## Work to be completed
Your job is to set down the stretch of entries that opens with the line containing "Within DFT (PBEsol), Ga2Al4N3As3" and closes with the line containing "TlLiIrCl6 in P312, trigonal". Keep both end lines, copy each exactly, and add nothing.

## Data provided
Calculated properties

With WC, we obtain for MnMg₃N₃ in P3 a calculated largest energy gap near the Fermi level of 0.433 eV and a calculated gap between the highest occupied and lowest unoccupied levels of 0.433 eV.
With HSE06 hybrid DFT, we obtain for Rh₂NiFe₇Ta₂ in P2₁ (pair in the middle configuration) an electronic DOS in a window of about ±0.4 eV centered on the Fermi energy of 0.525 states/eV per atom, a DOS spin polarization near EF of -33.03 %, a total magnetic moment per cell of 39.57 μB and a maximum spin magnetic moment on a single atom of 2.977 μB.
With HSE06 hybrid DFT, we obtain for a Cd substitutional on Pd in SnPdBaSi₂ in I4mm (on 1 of 5 sublattice sites) an electronic DOS in a window of about ±0.4 eV centered on the Fermi energy of 0.268 states/eV per atom.
Calculations on the (100) face of SnPd₂U₂ in P4/mbm (3.7 Å thick film) with GAM yield an electronic DOS in a window of about ±0.2 eV centered on the Fermi energy of 1.975 states/eV per atom, a DOS spin polarization near EF of 69.20 % and a maximum spin magnetic moment on a single atom of 2.935 μB.
With mBEEF, we obtain for a neutral Y-on-Ir antisite in Y2IrRh in P4/mmm (32-atom cell, from the pure elements) (remark: doubtful: it includes the strain energy of another functional's geometry) an E_f of 2.57 eV.
With HSE06 hybrid DFT, we obtain for the (101̄0) face of In₄Rh₂IrBa in R3̄m (3.9 Å thick film) an electron work function of 3.69 eV.
Calculations on MnNb₅ in P4/mmm with r2SCAN meta-GGA yield an average volume per atom of 16.7 A^3/atom.
Calculations on Sb substituting for Ta (site 1 of 3) in Ta2S3 in P6322 (1 in 24) with r2SCAN meta-GGA yield a substitution energy E_sub of 4.35 eV.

With DFT (PBEsol), we obtain for Mg3YTe4 (space group Cmmm) (+3% biaxial strain in the (001) plane) a reflectance at 589 nm of 27.07 %, a refractive index at 589 nm of 3.145, an extinction coefficient at 589 nm of 0.263, a refractive index at 193 nm of 1.182 and an extinction coefficient at 193 nm of 2.139. Calculations on intermetallic V3Ta5 (space group No. 123) with DFT (PBEsol) (remark: doubtful: two programs disagree under PBEsol) yield a reflectance at 589 nm of 45.91 %, a refractive index at 589 nm of 2.834, an extinction coefficient at 589 nm of 2.502 and an extinction coefficient at 193 nm of 2.616. With DFT (PBEsol), we obtain for intermetallic UNi4Zn (space group No. 216) ((001) in-plane biaxial strain of +0.8%) a reflectance at 589 nm of 61.15 %, a refractive index at 589 nm of 3.738, an extinction coefficient at 589 nm of 4.005, a refractive index at 193 nm of 1.321 and an extinction coefficient at 193 nm of 2.489. Calculations on intermetallic FeNiZn4Cd2 (space group No. 123) with DFT (PBEsol) yield a reflectance at 589 nm of 53.10 %, a refractive index at 589 nm of 3.182, an extinction coefficient at 589 nm of 3.106, a refractive index at 193 nm of 0.694 and an extinction coefficient at 193 nm of 2.033. With TASK, we obtain for intermetallic La2Pt4InPb3 (space group No. 115) (remark: doubtful) a reflectance at 589 nm of 56.01 % and an extinction coefficient at 589 nm of 3.247. Calculations on PdCo3GeSi3 (space group No. 146) (20 GPa) with DFT (PBEsol) yield a reflectance at 589 nm of 46.95 %, a refractive index at 589 nm of 3.905, an extinction coefficient at 589 nm of 2.320, a refractive index at 193 nm of 2.397 and an extinction coefficient at 193 nm of 2.623. With rMS-RPBEl, we obtain for VCr2 (space group P21/m) a reflectance at 589 nm of 61.28 %, a refractive index at 589 nm of 3.986, an extinction coefficient at 589 nm of 4.039, a refractive index at 193 nm of 0.680 and an extinction coefficient at 193 nm of 2.441. Calculations on ThCuPO (space group No. 129) ((110) in-plane biaxial strain of +2%) with DFT (r2SCAN) yield a reflectance at 589 nm of 41.98 %, a refractive index at 589 nm of 4.212, an extinction coefficient at 589 nm of 1.369, a refractive index at 193 nm of 2.324 and an extinction coefficient at 193 nm of 1.870.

Calculated properties

Within HSE06 hybrid DFT, YSc2In3Se6 (C2/m) (remark: doubtful) is found to have a CBM effective mass of 0.95 mₑ.
Within DFT (PBEsol), CoNiAg4 (P4/mmm) is found to have a total magnetic moment per atom of 0.29 μ_B/atom.
Within TM, YSc2InN4 (Pmmm) is found to have a ΔE_f of -1.38 eV per atom.
Within optB88-vdW, RbLi5H4At2 (C222) is found to have a CBM effective mass of 0.78 mₑ.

Computed values

Within r2SCAN+D3(BJ), stibnite (Sb2S3) is found to have a volume of 24.5 Å³/atom. When it is measured, the volume is 24.41 Å³/atom (diffraction).

Within DFT (PBEsol), Ga2Al4N3As3 in Cm, monoclinic is found to have an energy of formation of -0.46 eV/atom.

CsCl-type PdAl (-0.5% uniaxial strain parallel to [111]) was studied in MACE-MPA-0 (machine-learned potential), where its volume equals 14.3 Å³/atom.

TlLiIrCl6 in P312, trigonal was studied in rev-vdW-DF2, where its density of states within about 0.2 eV of the Fermi level equals 0.647 states/eV per atom.

Within DFT (PBEsol), CaNiCl4 in I4/mcm, tetragonal is found to have a volume of 21.3 Å³/atom.

ordered Mg0.25Hg0.25Zn0.5Te0.25Se0.75 in Cm, monoclinic was studied in HSE06 hybrid DFT, where its lattice constant a equals 8.397 Å, its lattice constant b equals 8.453 Å, its lattice constant c equals 7.360 Å, its density equals 5.571 g/cm³, its mean distance to the nearest neighbour equals 2.541 Å and its β of the conventional cell equals 124.7 °.

PdInF6 in P21/c, monoclinic was studied in DFT (PBEsol), where its density of states within about 0.4 eV of the Fermi level equals 0.251 states/eV per atom and its energy relative to the P-1 order equals -56.99 meV/atom.

Within DFT (PBEsol), SrCu2AsF8 in P-1, triclinic is found to have a volume of 13.8 Å³/atom.

Within DFT (PBEsol), SrTa2O6 in P-31m is found to have a calculated band gap of 4.34 eV. In the lab, SrTa2O6 (phase not stated) shows a band gap of 4.4 eV (powder).

Within DFT-LDA, Mn2CoIn in F-43m, cubic (remark: doubtful) is found to have a net moment of 0.50 μB/atom. In the lab, it shows a saturation moment per atom of 0.475 μB (polycrystal, 5 K, SQUID).

Within r2SCAN meta-GGA, CrPt4Ni3 in I4/mmm, tetragonal (-2.4% uniaxial strain parallel to [001]) (remark: doubtful) is found to have a volume of 13.3 Å³/atom.

ordered Hf0.5Zr0.5Se1.75Te0.25 in Cm, monoclinic (+2% uniaxial strain parallel to [001]) was studied in HSE06+D3(BJ), where its calculated band gap equals 0.37 eV.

## Expected output
Within DFT (PBEsol), Ga2Al4N3As3 in Cm, monoclinic is found to have an energy of formation of -0.46 eV/atom.

CsCl-type PdAl (-0.5% uniaxial strain parallel to [111]) was studied in MACE-MPA-0 (machine-learned potential), where its volume equals 14.3 Å³/atom.

TlLiIrCl6 in P312, trigonal was studied in rev-vdW-DF2, where its density of states within about 0.2 eV of the Fermi level equals 0.647 states/eV per atom.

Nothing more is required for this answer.